• Selected text
Ok thank you i can clear that up.

>
> > + */
> > +#define MTHP_STACK_SIZE      (ilog2(MAX_PTRS_PER_PTE) - KHUGEPAGED_MIN_MTHP_ORDER + 1)
> > +
> > +/*
> > + * Defines a range of PTE entries in a PTE page table which are being
> > + * considered for mTHP collapse.
> > + *
> > + * @offset: the offset of the first PTE entry in a PMD range.
> > + * @order: the order of the PTE entries being considered for collapse.
> > + */
> > +struct mthp_range {
> > +     u16 offset;
> > +     u8 order;
> > +};
> > +
> >  struct collapse_control {
> >       bool is_khugepaged;
> >
> > @@ -110,6 +134,12 @@ struct collapse_control {
> >
> >       /* nodemask for allocation fallback */
> >       nodemask_t alloc_nmask;
> > +
> > +     /* Each bit represents a single occupied (!none/zero) page. */
> > +     DECLARE_BITMAP(mthp_bitmap, MAX_PTRS_PER_PTE);
>
> This should just be called something like "present_ptes"

yeah not a bad idea.

>
> > +     /* A mask of the current range being considered for mTHP collapse. */
> > +     DECLARE_BITMAP(mthp_bitmap_mask, MAX_PTRS_PER_PTE);
> > +     struct mthp_range mthp_bitmap_stack[MTHP_STACK_SIZE];
>
> This is really just a temporary bitmap used for collapse_mthp_count_present()
> only. Either rename it, or better, avoid it completely.

• Try it
List every distinct identifier in the mTHP collapse patch discussion that is written in capital letters and contains at least one underscore.

• Provided records
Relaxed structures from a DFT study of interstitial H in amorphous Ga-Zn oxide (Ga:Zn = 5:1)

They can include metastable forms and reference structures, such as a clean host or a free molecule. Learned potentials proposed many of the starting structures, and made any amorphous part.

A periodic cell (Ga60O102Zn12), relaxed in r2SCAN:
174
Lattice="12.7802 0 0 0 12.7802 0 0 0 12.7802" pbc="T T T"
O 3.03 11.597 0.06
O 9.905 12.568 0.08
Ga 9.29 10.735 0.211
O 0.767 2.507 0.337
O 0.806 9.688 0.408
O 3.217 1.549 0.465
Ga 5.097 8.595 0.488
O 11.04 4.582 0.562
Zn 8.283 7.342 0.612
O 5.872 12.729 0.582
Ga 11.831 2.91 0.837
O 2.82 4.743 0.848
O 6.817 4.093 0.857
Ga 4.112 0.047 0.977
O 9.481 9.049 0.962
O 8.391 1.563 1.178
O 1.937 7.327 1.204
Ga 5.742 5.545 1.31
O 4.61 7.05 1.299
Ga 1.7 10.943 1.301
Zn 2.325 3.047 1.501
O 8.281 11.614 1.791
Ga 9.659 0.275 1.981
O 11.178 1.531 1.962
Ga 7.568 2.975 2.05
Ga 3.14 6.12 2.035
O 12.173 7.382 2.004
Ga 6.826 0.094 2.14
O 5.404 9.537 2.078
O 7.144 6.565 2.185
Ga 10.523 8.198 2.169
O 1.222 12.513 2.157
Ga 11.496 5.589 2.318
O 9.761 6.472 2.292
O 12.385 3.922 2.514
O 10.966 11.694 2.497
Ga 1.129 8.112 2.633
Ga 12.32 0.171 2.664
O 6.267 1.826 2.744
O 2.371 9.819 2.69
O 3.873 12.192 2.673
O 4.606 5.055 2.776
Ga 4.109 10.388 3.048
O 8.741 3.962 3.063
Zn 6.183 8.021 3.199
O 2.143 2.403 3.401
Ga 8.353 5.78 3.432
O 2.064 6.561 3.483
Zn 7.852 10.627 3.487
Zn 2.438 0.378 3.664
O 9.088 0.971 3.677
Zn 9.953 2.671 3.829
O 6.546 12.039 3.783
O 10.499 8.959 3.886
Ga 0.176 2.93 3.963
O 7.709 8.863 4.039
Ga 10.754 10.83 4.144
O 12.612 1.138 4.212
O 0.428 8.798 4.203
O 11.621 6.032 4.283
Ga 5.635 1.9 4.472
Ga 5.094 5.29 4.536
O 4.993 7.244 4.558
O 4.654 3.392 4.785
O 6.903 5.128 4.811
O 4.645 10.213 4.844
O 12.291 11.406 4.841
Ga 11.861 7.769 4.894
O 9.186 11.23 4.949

• Completed exercise
- MTHP_STACK_SIZE
- MAX_PTRS_PER_PTE
- KHUGEPAGED_MIN_MTHP_ORDER
- DECLARE_BITMAP